#### SUPPLIED PASSAGE ####

Still, by all odds, Jackson and his men didn’t stand a chance against the polished, hardened British troops who were led by General Edward Packenham, one of Britain’s top military commanders. The British marched smartly through the swamps in their bright red uniforms head for what they figured would be a ‘quick dust up’ before moving into the city of New Orleans.

In the face of those seemingly insurmountable odds, the Ursuline sisters began a night of prayer at their convent in the French Quarter asking “Our Lady of Prompt Succor” for General Jackson and his men. The full night of prayer ended with Mass at sunrise and a promise made to celebrate the Feast of Our Lady or Prompt Succor each year in Thanksgiving.

During Mass, a runner came from the battlefields at Chalmette and burst into the ceremony to thank the sisters for their prayers and to announce that General Jackson’s forces had thoroughly vanquished the British and New Orleans had been saved.

Jackson, of course, became President of the United States. After he left office, “Old Hickory,” as Jackson was known because of his toughness, visited the quiet convent of the Ursuline sisters to thank them in person for their prayers for what he called a “miracle victory” on the Chalmette battlefield.

####

* WORK REQUEST A *
Using the passage on the Battle of New Orleans, explain why Jackson visited the Ursuline convent after he left office. Keep it to one or two sentences.
* WORK REQUEST B *
According to the passage on the Battle of New Orleans, who led the British troops?

#### AVAILABLE DATA ####

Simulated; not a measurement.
{"formula": "Rb5Nb3OF18", "space_group": "I4cm", "property": "relaxed structure and formation energy", "method": {"name": "r²SCAN", "program": "dft", "known_error": "On oxides and halides in our tests, it missed measured formation enthalpies by 0.07 eV per atom and volumes by 1% on average. Its competing phases and elements may have used any of our builds. Put on one zero, their energies agreed within 0.13 meV per atom in nine of ten, but about one magnetic run in fifty ended in another state."}, "notes": ["A learned potential took the relaxation's first steps, and DFT finished it. No distortion of lower symmetry was looked for, except any that an order of spins or orbitals brings, so the crystal may be unstable against one.", "The hull is built from a list of measured and predicted phases of these elements, in the same method. Most of those were relaxed by a learned potential and then loosely by DFT, which in a few left the potential's cell as it was.", "In our tests the cohesive energies of 22 transition metals missed by 0.4 eV per atom on average, and a compound carries its elements' errors in proportion.", "A label such as Rb1 counts that element's sites, in the structure's order.", "The formation energy is relative to bcc Rb, bcc Nb, O₂ molecules and F₂ molecules.", "Our list of phases has no other structure of this formula, so none was compared.", "In a wide-gap oxide of Ti, V, Nb, Ta, Mo or W, the gap in r²SCAN is typically 0 to 15% below the measured edge of absorption, by our tests."], "structure": {"cell": {"a": 15.425, "c": 7.81}, "sites": [["Rb", "4b", 0.5, 0, 0], ["Rb", "16d", 0.0835, 0.2216, 0.2224], ["Nb", "4a", 0, 0, 0.4964], ["Nb", "8c", 0.1558, 0.6558, 0.2621], ["O", "4a", 0, 0, 0.2677], ["F", "8c", 0.1352, 0.6352, 0.5062], ["F", "8c", 0.143, 0.643, 0.0157], ["F", "8c", 0.2396, 0.7396, 0.1719], ["F", "16d", 0.0287, 0.3596, 0.7463], ["F", "16d", 0.0456, 0.1158, 0.5257], ["F", "16d", 0.1101, 0.2311, 0.8328]], "relaxed_in": "r²SCAN", "before_relaxation": {"source": "a calculated one from the Materials Project", "space_group": "I4cm", "cell": {"a": 15.823, "c": 7.974}, "sites": [["Rb", "4b", 0.5, 0, 0], ["Rb", "16d", 0.0835, 0.2232, 0.2279], ["Nb", "4a", 0, 0, 0.4965], ["Nb", "8c", 0.1562, 0.6562, 0.263], ["O", "4a", 0, 0, 0.2699], ["F", "8c", 0.1356, 0.6356, 0.5063], ["F", "8c", 0.1457, 0.6457, 0.0167], ["F", "8c", 0.2404, 0.7404, 0.1821], ["F", "16d", 0.0298, 0.3599, 0.7445], ["F", "16d", 0.0448, 0.1151, 0.527], ["F", "16d", 0.109, 0.2322, 0.8316]]}}, "values": {"formation_energy_eV_per_atom": -3.366, "energy_above_hull_meV_per_atom": 0, "cohesive_energy_eV_per_atom": 4.91, "band_gap_eV": 4.75, "gap_is_direct": true, "least_direct_gap_eV": 4.75, "density_g_per_cm3": 3.8, "volume_Å3_per_atom": 17.21, "magnetic_order": "none", "dimensions_of_bonding": 3, "is_polar": true, "nearest_neighbours_Å": {"Nb–O": 1.79, "Nb–F": 1.93, "Rb–F": 2.75}, "neighbours": {"Rb1": "12 F at 2.93 to 3.12 Å [distorted RbF₁₂ cuboctahedron]", "Rb2": "10 F at 2.75 to 3.23 Å", "Nb1": "2 O at 1.79 and 2.12 Å and 4 F at 1.93 Å [NbO₂F₄ octahedron, uneven bonds, angles 83 to 97°]", "Nb2": "7 F (1 at 1.94, 4 at 1.96 and 2 at 1.98 Å)", "O": "2 Nb at 1.79 and 2.12 Å (180° apart)", "F1, F2, F5 and F6": "1 Nb at 1.93 to 1.96 Å and 3 Rb at 2.89 to 3.23 Å", "F3": "1 Nb at 1.96 Å and 2 Rb at 2.77 Å", "F4": "1 Nb at 1.98 Å and 3 Rb (1 at 2.75, 1 at 2.93 and 1 at 2.97 Å)"}, "shortest_distances_of_other_pairs_Å": {"Rb–Nb": 3.87, "Rb–Rb": 3.91, "Nb–Nb": 3.91}, "lowest_mixture_of_other_formulas": [{"formula": "Rb2NbF7", "space_group": "P2_1/c", "share_of_atoms": 0.926, "formation_energy_eV_per_atom": -3.376, "structure_is_by_analogy": true}, {"formula": "NbO2F", "space_group": "P3_121", "share_of_atoms": 0.074, "formation_energy_eV_per_atom": -3.098, "structure_is_from": "our own calculations"}], "energy_above_that_mixture_meV_per_atom": -11}, "notes_on_the_results": {"notes": ["Through its 2 O and 4 F, Nb1 shares corners with 2 Nb (Nb–O–Nb 180°). Through its 7 F, Nb2 shares no corner. That count leaves out Rb.", "The relaxed crystal is itself among the listed phases, one from the Materials Project, and the Materials Project or the COD lists a sample in its space group.", "No moments survive from a start with parallel spins.", "The band gap is direct, at the zone-boundary point k = (1, 0, 0). The conduction bands are as low at the zone-boundary point k = (0.5, 0.5, 0), to within 0.01 eV. Here k is in the reciprocal axes of the conventional cell."]}, "run_times": {"relaxation_and_ground_state": ["The learned potential PET-MAD, first guess at the structure, which DFT may not use (54 atoms): 13 s on 4 vCPUs (Intel Xeon).", "r²SCAN single point, 2 runs (54 atoms): 22 s (45 k-points) and 26 s (3×3×3 k-mesh, spin-polarised) on 16 vCPUs (AMD EPYC).", "r²SCAN relaxation (54 atoms, 3×3×3 k-mesh, 6 steps): 28 s on 16 vCPUs (AMD EPYC).", "r²SCAN single point with band energies, 2 runs (54 atoms, 3×3×3 k-mesh): 46 s (bands at 27 k-points) and 56 s (bands at 36 k-points) on 16 vCPUs (AMD EPYC).", "Together these used 48 vCPU-minutes."]}}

####

* EXERCISE ANSWER A *
He went to thank the sisters in person for their prayers for what he called a "miracle victory" on the Chalmette battlefield.

* EXERCISE ANSWER B *
General Edward Packenham